# WHAT YOU WILL DO
Using the text on counting distinct numbers in windows of an array, answer these short questions.
(a) What should be returned if K > N?
(b) In the example where K = 3, what array is returned?
(c) What time and space are given for the solution?

You are given an array of N integers, A1, A2 ,…, AN and an integer K. Return the of count of distinct numbers in all windows of size K.
Formally, return an array of size N-K+1 where i’th element in this array contains number of distinct elements in sequence Ai, Ai+1 ,…, Ai+k-1.
Note:
If K > N, return empty array.
A[i] is a signed integer
For example,
A=[1, 2, 1, 3, 4, 3] and K = 3
All windows of size K are
[1, 2, 1]
[2, 1, 3]
[1, 3, 4]
[3, 4, 3]
So, we return an array [2, 3, 3, 2].
Solution:
Time: O(n) Space: O(k)
public class Solution { public ArrayList<Integer> dNums(ArrayList<Integer> A, int B) { Map<Integer, Integer> map = new HashMap<>(); ArrayList<Integer> result = new ArrayList<>(); for (int i = 0; i < A.size(); i ++) { int val = A.get(i); int freq = map.getOrDefault(val, 0); map.put(val, freq + 1); if (i >= B) { int oldVal = A.get(i - B); map.put(oldVal, map.get(oldVal) - 1); if (map.get(oldVal) == 0) { map.remove(oldVal); } } // System.out.println(map); if (i >= B - 1) result.add(map.size()); } return result; } }

# DATA LISTING
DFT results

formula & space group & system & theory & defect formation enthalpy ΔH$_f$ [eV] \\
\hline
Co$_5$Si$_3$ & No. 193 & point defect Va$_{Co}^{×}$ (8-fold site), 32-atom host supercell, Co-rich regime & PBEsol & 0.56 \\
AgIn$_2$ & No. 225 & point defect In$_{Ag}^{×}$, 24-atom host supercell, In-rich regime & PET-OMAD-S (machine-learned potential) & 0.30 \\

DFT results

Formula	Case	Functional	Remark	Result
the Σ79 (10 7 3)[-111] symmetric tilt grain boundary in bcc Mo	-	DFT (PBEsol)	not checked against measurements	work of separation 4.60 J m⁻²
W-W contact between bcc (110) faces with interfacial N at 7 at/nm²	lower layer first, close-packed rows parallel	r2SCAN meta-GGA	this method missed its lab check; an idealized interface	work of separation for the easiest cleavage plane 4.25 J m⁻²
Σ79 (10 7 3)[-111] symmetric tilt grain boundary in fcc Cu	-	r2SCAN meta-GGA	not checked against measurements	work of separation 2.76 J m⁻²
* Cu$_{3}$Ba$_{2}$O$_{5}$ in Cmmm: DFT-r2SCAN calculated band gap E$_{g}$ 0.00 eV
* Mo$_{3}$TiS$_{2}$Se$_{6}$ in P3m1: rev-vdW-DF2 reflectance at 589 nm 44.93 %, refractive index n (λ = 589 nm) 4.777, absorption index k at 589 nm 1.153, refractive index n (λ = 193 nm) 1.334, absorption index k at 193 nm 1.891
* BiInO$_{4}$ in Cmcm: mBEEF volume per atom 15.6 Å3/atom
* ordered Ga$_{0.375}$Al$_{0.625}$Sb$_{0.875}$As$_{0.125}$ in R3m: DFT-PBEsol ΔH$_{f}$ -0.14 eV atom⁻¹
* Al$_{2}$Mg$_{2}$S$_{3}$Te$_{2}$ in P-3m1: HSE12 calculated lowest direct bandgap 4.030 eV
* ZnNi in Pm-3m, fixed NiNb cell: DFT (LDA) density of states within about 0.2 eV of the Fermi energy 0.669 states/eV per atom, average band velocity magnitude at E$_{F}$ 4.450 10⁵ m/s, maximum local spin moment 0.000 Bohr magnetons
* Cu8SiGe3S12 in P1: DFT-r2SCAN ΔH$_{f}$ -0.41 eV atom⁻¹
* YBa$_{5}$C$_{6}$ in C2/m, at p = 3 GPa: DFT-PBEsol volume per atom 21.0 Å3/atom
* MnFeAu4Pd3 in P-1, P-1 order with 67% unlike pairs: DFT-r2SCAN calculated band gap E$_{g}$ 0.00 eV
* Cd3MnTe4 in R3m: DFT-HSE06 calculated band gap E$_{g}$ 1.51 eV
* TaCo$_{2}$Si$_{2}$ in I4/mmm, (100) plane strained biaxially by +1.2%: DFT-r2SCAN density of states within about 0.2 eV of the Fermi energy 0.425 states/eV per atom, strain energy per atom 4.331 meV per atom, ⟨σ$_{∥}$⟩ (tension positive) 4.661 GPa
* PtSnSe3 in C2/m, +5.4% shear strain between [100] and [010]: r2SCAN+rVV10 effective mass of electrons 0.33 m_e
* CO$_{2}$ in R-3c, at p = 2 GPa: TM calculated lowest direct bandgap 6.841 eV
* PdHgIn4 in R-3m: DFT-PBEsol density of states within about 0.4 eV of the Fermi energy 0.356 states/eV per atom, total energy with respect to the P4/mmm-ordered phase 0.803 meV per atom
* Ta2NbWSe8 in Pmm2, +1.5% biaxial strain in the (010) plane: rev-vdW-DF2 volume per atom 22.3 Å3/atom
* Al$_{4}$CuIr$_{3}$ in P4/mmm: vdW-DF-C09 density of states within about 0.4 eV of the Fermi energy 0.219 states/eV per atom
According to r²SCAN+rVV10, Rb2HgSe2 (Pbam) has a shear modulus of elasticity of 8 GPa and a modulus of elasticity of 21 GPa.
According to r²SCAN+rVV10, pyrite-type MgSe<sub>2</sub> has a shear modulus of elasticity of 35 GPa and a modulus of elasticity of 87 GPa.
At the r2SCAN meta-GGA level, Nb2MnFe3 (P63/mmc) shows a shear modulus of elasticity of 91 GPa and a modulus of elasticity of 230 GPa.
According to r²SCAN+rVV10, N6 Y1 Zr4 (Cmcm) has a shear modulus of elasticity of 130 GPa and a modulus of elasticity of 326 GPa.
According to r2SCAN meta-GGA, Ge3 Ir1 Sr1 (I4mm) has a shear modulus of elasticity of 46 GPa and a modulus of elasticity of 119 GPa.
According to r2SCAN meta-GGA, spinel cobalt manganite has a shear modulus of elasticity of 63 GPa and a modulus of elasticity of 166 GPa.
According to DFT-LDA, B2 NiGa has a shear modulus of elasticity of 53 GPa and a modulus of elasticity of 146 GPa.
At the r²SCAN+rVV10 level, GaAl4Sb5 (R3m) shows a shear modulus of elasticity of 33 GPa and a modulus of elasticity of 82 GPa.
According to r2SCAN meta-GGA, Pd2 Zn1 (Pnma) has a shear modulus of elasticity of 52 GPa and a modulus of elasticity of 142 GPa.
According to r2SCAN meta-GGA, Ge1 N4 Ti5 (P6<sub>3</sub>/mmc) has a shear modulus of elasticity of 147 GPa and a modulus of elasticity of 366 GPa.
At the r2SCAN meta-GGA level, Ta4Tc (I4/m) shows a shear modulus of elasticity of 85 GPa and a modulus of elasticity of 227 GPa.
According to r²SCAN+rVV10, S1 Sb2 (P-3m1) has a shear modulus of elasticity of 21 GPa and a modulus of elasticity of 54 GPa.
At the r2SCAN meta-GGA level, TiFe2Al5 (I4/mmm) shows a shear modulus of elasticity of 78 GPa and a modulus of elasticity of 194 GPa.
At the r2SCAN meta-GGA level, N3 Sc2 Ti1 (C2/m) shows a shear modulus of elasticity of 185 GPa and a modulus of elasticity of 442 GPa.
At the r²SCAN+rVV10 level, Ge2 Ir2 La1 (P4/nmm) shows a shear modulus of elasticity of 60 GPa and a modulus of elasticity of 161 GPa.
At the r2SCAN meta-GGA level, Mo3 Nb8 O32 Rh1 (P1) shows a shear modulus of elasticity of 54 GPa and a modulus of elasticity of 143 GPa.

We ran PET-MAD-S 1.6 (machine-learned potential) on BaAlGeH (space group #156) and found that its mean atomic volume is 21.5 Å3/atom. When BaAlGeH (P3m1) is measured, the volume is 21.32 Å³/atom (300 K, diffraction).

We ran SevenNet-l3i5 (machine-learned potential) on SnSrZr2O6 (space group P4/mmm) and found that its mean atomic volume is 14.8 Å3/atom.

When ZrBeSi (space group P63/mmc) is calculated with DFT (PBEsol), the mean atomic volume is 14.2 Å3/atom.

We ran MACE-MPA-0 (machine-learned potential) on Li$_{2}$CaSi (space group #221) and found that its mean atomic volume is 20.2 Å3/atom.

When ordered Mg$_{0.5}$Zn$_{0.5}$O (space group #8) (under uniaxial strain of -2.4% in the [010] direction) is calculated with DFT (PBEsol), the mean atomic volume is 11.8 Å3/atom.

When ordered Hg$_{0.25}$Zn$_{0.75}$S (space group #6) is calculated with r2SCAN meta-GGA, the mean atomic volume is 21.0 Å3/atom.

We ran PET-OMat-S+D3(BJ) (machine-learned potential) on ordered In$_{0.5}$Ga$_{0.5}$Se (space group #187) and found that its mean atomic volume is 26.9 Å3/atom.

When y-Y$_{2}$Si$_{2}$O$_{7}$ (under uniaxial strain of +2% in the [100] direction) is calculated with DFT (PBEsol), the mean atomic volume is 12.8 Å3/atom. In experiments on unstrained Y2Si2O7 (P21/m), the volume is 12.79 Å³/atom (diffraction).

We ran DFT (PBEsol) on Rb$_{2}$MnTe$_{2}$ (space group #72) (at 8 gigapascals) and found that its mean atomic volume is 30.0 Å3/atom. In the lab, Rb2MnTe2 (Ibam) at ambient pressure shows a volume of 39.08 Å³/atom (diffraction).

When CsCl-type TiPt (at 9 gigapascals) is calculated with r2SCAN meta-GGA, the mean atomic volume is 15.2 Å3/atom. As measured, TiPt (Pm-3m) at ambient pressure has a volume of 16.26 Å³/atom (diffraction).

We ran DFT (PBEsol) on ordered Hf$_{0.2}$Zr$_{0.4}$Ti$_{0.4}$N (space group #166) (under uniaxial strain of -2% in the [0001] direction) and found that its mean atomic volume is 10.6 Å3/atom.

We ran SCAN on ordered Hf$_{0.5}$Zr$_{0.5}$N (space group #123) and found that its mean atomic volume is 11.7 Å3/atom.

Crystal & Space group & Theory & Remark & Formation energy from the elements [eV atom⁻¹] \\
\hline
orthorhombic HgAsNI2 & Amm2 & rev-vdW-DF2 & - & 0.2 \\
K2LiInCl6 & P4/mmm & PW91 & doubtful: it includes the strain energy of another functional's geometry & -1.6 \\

# REPLY
(a) An empty array.
(b) [2, 3, 3, 2]
(c) Time O(n) and space O(k).